There has not been a lot of "buzz" in the industry about the Country of Origin Labeling law.  That may be about to change.

The USDA's Office of Inspector General issued a report in mid-August on the implementation of an oversight program for the law at the USDA's Agricultural Marketing Service. Here is coverage from The Packer.

In short, the OIG didn't see a whole lot to like in AMS oversight. One of most eye-popping revelations was the variation in how state inspectors performed. From the report:

For example, only 18 percent of the reviews completed in Kentucky during CY 2009 identified one or more noncompliances, while 96 percent of those conducted in Missouri during the same period identified noncompliances.

OIG recommendations about improving enforcement were :

Recommendation 9: Develop and implement written procedures to monitor and provide timely followup with retailers who may be willfully violating COOL regulations or who do not make a good faith effort to comply with COOL regulations. These procedures should include comparing followup reviews to prior reviews completed at applicable retailers.

Recommendation 10: Develop procedures to investigate potentially willful violations and issue civil penalties. This should include specific criteria for the types of violations that warrant civil penalties.

In response, the AMS said it agrees and has already targeted retailers who appear to be "willful" violators.

AMS said:

Since the Compliance and Enforcement document has been implemented, AMS has referred 137 cases of possible willful violations to the Office of the General Counsel for further action, including potential civil penalties.

USDA spokesman Mike Jarvis told The Packer that fines are coming.

“Right now (USDA) is putting together language that will come out in the final rule that will allow the imposition of fines,” he said.

I asked Kathy Means if PMA had a chance to look at the report yet. Here is her comment.

Yes – I have seen the USDA report. As you know, we’ve been heavily involved in COOL from the get-go, and we’ve continued that through the implementation and enforcement. Lee Mannering has been to USDA’s training sessions to learn how the program is going, where there are issues, where there are successes.

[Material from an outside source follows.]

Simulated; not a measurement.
{"formula": "AgMn3O8", "space_group": "C2/m", "property": "phonon spectrum", "method": {"name": "harmonic phonons by finite displacements in r²SCAN+U", "program": "The DFT code for the forces and phonopy 4.13 for the interpolation, with our own scripts for the force constants and sums", "known_error": "In our tests on crystals that r²SCAN makes magnetic metals, the highest optical frequency at Γ, without any longitudinal shift, was typically 4% from the measured one and at worst 19% (12 crystals), but it gave a stable ferromagnet (hcp Co) a large imaginary mode in two programs."}, "notes": ["The force constants are from frozen waves at 6 distinct wavevectors, on a superlattice that is at least 9 Å across. The softest waves were calculated again with more k-points.", "The electrons are smeared by 0.15 eV, which weakens any anomaly that comes from the Fermi surface.", "On a superlattice under 10 Å across the displacements may be off by 5% or more, since it has few of the long waves on which they rest.", "The sums over the modes are given whether or not the crystal survives to each temperature, and leave out anharmonicity, thermal expansion, the electrons' part and the spins' part.", "The forces are those of its calculated ferrimagnetic order at 0 K.", "The k-points can move a metal's low modes far: in our tests a denser mesh raised one by half in one metal, and made a large imaginary one real in another.", "An instability that the Fermi surface causes between the calculated wavevectors could be missed, as could a weak one to a uniform strain.", "The Debye temperature is that of a Debye spectrum with the same mean frequency, and can lie far from the usual one, which rests on the sound waves.", "The dispersion's lines are in the reciprocal axes of the conventional cell, and run from Γ up to the wave that doubles the primitive cell. A point with * is interpolated, which is least sure for the lowest branches, and can make a real mode imaginary. On a superlattice under 10 Å across, a low mode with * can be off by half or more, as one was in our test of HfVGe.", "Wavevectors q are in the reciprocal axes of the conventional cell.", "The remaining notes are on the crystal's structure and ground state.", "r²SCAN+U can choose the wrong magnetic order, or give one to a crystal that really has none."], "caution": "Some of these results are doubtful; see the notes after them.", "values": {"has_imaginary_modes": false, "highest_frequency_cm-1": 864, "optical_frequencies_at_gamma_cm-1": [87, 109, 129, 134, 144, 158, 166, 196, 211, 242, 259, 276, 298, 322, 323, 328, 333, 340, 376, 386, 390, 429, 429, 443, 472, 687, 688, 689, 702, 736, 771, 829, 842], "frequencies_at_zone_boundary_cm-1": {"q = (1, 0, 0)": [34, 56, 73, 113, 122, 139, 147, 156, 191, 192, 192, 205, 217, 252, 265, 279, 285, 300, 318, 338, 339, 377, 384, 410, 426, 442, 457, 497, 667, 688, 695, 710, 744, 784, 812, 858], "q = (0, 0, 1/2)": [46, 64, 69, 88, 88, 105, 118, 155, 167, 174, 209, 224, 238, 242, 279, 283, 307, 325, 332, 338, 363, 363, 392, 403, 414, 432, 450, 477, 680, 690, 697, 711, 741, 768, 832, 844], "q = (1, 0, 1/2)": [63, 86, 94, 120, 128, 129, 130, 150, 164, 198, 209, 209, 225, 244, 248, 273, 291, 305, 332, 334, 339, 364, 396, 418, 429, 431, 455, 496, 678, 680, 683, 720, 741, 786, 805, 864], "q = (1/2, 1/2, 0)": [66, 73, 92, 118, 125, 149, 155, 164, 166, 208, 224, 229, 239, 246, 248, 248, 277, 296, 320, 324, 334, 379, 382, 408, 420, 440, 458, 486, 651, 654, 730, 734, 737, 786, 823, 846], "q = (1/2, 1/2, 1/2)": [77, 80, 93, 112, 117, 150, 157, 165, 187, 209, 212, 226, 241, 248, 256, 260, 270, 302, 306, 317, 351, 352, 408, 412, 419, 430, 452, 484, 653, 658, 723, 732, 735, 790, 824, 846]}, "dispersion_cm-1": {"(ζ, 0, 0)": {"ζ = 0": [0, 0, 0, 87, 109, 129, 134, 144, 158, 166, 196, 211, 242, 259, 276, 298, 322, 323, 328, 333, 340, 376, 386, 390, 429, 429, 443, 472, 687, 688, 689, 702, 736, 771, 829, 842], "ζ = 1/2*": [49, 59, 75, 95, 101, 127, 143, 145, 167, 174, 205, 212, 236, 250, 266, 281, 307, 312, 326, 338, 342, 369, 375, 406, 420, 436, 460, 486, 673, 692, 693, 706, 741, 777, 816, 853], "ζ = 1": [34, 56, 73, 113, 122, 139, 147, 156, 191, 192, 192, 205, 217, 252, 265, 279, 285, 300, 318, 338, 339, 377, 384, 410, 426, 442, 457, 497, 667, 688, 695, 710, 744, 784, 812, 858]}, "(0, ζ, 0)": {"ζ = 0": [0, 0, 0, 87, 109, 129, 134, 144, 158, 166, 196, 211, 242, 259, 276, 298, 322, 323, 328, 333, 340, 376, 386, 390, 429, 429, 443, 472, 687, 688, 689, 702, 736, 771, 829, 842], "ζ = 1/2*": [70, 77, 82, 119, 131, 134, 162, 164, 192, 197, 213, 217, 241, 244, 248, 252, 293, 294, 311, 329, 335, 363, 401, 407, 416, 445, 456, 483, 651, 652, 732, 736, 738, 783, 826, 843], "ζ = 1": [34, 56, 73, 113, 122, 139, 147, 156, 191, 192, 192, 205, 217, 252, 265, 279, 285, 300, 318, 338, 339, 377, 384, 410, 426, 442, 457, 497, 667, 688, 695, 710, 744, 784, 812, 858]}, "(0, 0, ζ)": {"ζ = 0": [0, 0, 0, 87, 109, 129, 134, 144, 158, 166, 196, 211, 242, 259, 276, 298, 322, 323, 328, 333, 340, 376, 386, 390, 429, 429, 443, 472, 687, 688, 689, 702, 736, 771, 829, 842], "ζ = 1/4*": [26, 40, 54, 74, 114, 116, 134, 138, 165, 171, 202, 222, 233, 252, 280, 288, 312, 325, 329, 339, 346, 376, 383, 398, 423, 430, 448, 474, 684, 689, 692, 707, 738, 770, 830, 843], "ζ = 1/2": [46, 64, 69, 88, 88, 105, 118, 155, 167, 174, 209, 224, 238, 242, 279, 283, 307, 325, 332, 338, 363, 363, 392, 403, 414, 432, 450, 477, 680, 690, 697, 711, 741, 768, 832, 844]}}, "density_of_states": {"bin_width_cm-1": 50, "percent_of_modes": [1, 8, 10, 9, 11, 9, 11, 5, 9, 5, 0, 0, 0, 6, 8, 3, 4, 1]}, "mean_frequency_cm-1": 366, "mean_frequency_by_element_cm-1": {"Ag": 123, "Mn": 340, "O": 407}, "debye_temperature_of_the_mean_frequency_K": 703, "widest_gap_cm-1": 153, "branch_groups": [{"branches": 28, "range_cm-1": [0, 497], "kinetic_energy_percent": {"O": 63, "Mn": 26, "Ag": 11}}, {"branches": 5, "range_cm-1": [650, 744], "kinetic_energy_percent": {"O": 81, "Mn": 19}}, {"branches": 1, "range_cm-1": [767, 790], "kinetic_energy_percent": {"O": 79, "Mn": 21}}, {"branches": 2, "range_cm-1": [805, 864], "kinetic_energy_percent": {"O": 76, "Mn": 24}}], "zero_point_energy_meV_per_atom": 68.2, "vibrational_free_energy_meV_per_atom": {"50 K": 68, "100 K": 66, "200 K": 57, "298 K": 39, "600 K": -48, "1000 K": -220}, "vibrational_entropy_J_per_K_mol_atoms": {"50 K": 1.5, "100 K": 5.2, "200 K": 13.3, "298 K": 20.1, "600 K": 34.9, "1000 K": 47.0}, "isochoric_heat_capacity_J_per_K_mol_atoms": {"50 K": 3.1, "100 K": 8.2, "200 K": 15.1, "298 K": 18.8, "600 K": 22.9, "1000 K": 24.2}, "isochoric_specific_heat_at_298_K_J_per_g_K": 0.564, "mean_on_site_force_constant_N_per_m": {"Ag": 139, "Mn": 537, "O": 204}, "rms_displacement_along_one_axis_at_298_K_Å": {"Ag": 0.098, "Mn": 0.075, "O": 0.105}, "rms_displacement_along_one_axis_at_0_K_Å": {"Ag": 0.041, "Mn": 0.038, "O": 0.062}, "rms_displacement_by_axis_at_298_K_Å": {"Ag": {"a": 0.099, "b": 0.113, "c": 0.078}, "Mn": {"a": 0.074, "b": 0.068, "c": 0.082}, "O": {"a": 0.102, "b": 0.113, "c": 0.1}}}, "structure": {"cell": {"a": 8.058, "b": 5.51, "c": 6.746, "beta": 91.73}, "sites": [["Ag", "2a", 0, 0, 0], ["Mn", "2c", 0, 0, 0.5], ["Mn", "4i", 0.36, 0, 0.2759], ["O", "4i", 0.2314, 0, 0.4681], ["O", "4i", 0.2563, 0, 0.0643], ["O", "8j", 0.0254, 0.2405, 0.7065]], "relaxed_in": "r²SCAN+U (U = 1.7 eV on Mn)", "starting_structure": "a guess, made by putting other elements into another crystal's structure, and relaxing or resizing it with learned potentials"}, "ground_state": {"method": "r²SCAN+U", "program": "dft", "energy_above_hull_meV_per_atom": 238, "magnetic_order": "ferrimagnetic", "kind_of_order_is_decided_in_this_method": false}, "notes_on_the_results": {"notes": ["The zone's boundary is listed only where a wave doubles the cell. The softest mode there has 97% of its kinetic energy on O. O moves furthest.", "It's calculated as a metal, without LO–TO splitting, so if the real crystal has a gap, the top of each band of modes may be too low.", "The remaining notes are on the crystal's structure and ground state.", "The magnetic order is undecided, since the lowest states are too close to rank with confidence.", "The gap depends on the order: in r²SCAN+U and on the same k-points, another state, with opposed spins and no net moment, has a gap of 0.21 eV.", "The crystal comes out as a metal with its U, which suits insulators: a U favours moments, and an order of charges or orbitals that would open a gap can be missed."]}, "run_times": {"this_property": ["r²SCAN+U single point, 126 runs (spin-polarised): from 21 s (12 atoms, 480 k-points) to 4.9 min (24 atoms, 576 k-points) on 16 vCPUs (AMD EPYC), summing to 3.8 h.", "phonopy, phonon spectrum and thermal properties from given force constants (12 atoms): 1 s on 4 vCPUs (AMD EPYC).", "phonopy, phonon density of states from given force constants (12 atoms): 2 s on 4 vCPUs (AMD EPYC).", "phonopy, phonon dispersion from given force constants (12 atoms): 2 s on 4 vCPUs (AMD EPYC).", "Together these used 61 vCPU-hours."]}}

So the report isn’t a big surprise to us. Most the recommendations are tweaks to USDA’s systems on this issue – such as making sure only PACA-licensed retailers are reviewed, improve understanding of COOL compliance with state inspectors for more uniformity in reviews, improve the noncompliance rating system, speed noncompliance communications with retailers, follow-up with what they call “willful” noncompliance issues, do more outreach on COOL to retailers, identify national or corporate trends and offer guidance on COOL in general and to help improve compliance.

One of the interesting comments in the report is that, on some occasions, reviewers who return to a store that had a noncompliance issue can find the original issue still in noncompliance and find additional issues. Here’s what the report said: “By analyzing the 1,005 followup reviews AMS initiated between February 2010 and September 2010, we identified 21 retailers who had more instances of recorded noncompliances at the time of the followup than were noted in the initial visits, and whose noncompliances repeated those noted previously. For four retailers, the noncompliances noted in the followup review even involved the same commodity items involved in the earlier noncompliances. While these represent only a small portion of the total followup reviews, they do indicate the possibility that some retailers may be deliberately violating regulations, which may require monetary penalties.”

Obviously we’re not talking about a lot of stores here, but it was something USDA found worthy to note in the report as the agency is seeing that lack of attention by a retailer to noncompliance issues as well as new noncompliance issues may need to trigger stiffer penalties as provided in the regulations. One of the things Lee has heard consistently at the USDA meetings as well as from retailers is that execution at retail is a key issue. Ongoing training with produce personnel is essential. This is an issue we all talked about and commented on when the COOL rules were being written. The staff doing signage at the retail level is often young, part-time, and has high turnover. Keeping those folks trained on proper signage is a challenge for some retailers. We know from previous reports that vegetables have the highest noncompliance rates, and fruits are number two. The main violation is lack of COOL information.

There is a document at USDA to help inspectors, and it might be useful for retailers to look at because it lists the noncompliance issues. Retailers could see exactly what the inspector is looking for. You can find that document here. Around page 5 you’ll see the table if you’re interested. We’ve also got a variety of resources on this issue at our COOL page.

So all in all, this is nothing unexpected. It’s a continual evolution of the COOL system – on the part of USDA and inspectors as well as on the part of retailers. We urge all retailers to use the resources available and comply with COOL by training store-level employees, particularly in produce. It appears USDA will be stepping up its timelines and its enforcement.


TK: Yes, "a continual evolution of the COOL system" is taking place. But hearing that the USDA is putting in place a rule to enforce fines on retailers for "willful" violations of COOL should ramp up the  "buzz" about this controversial law once again.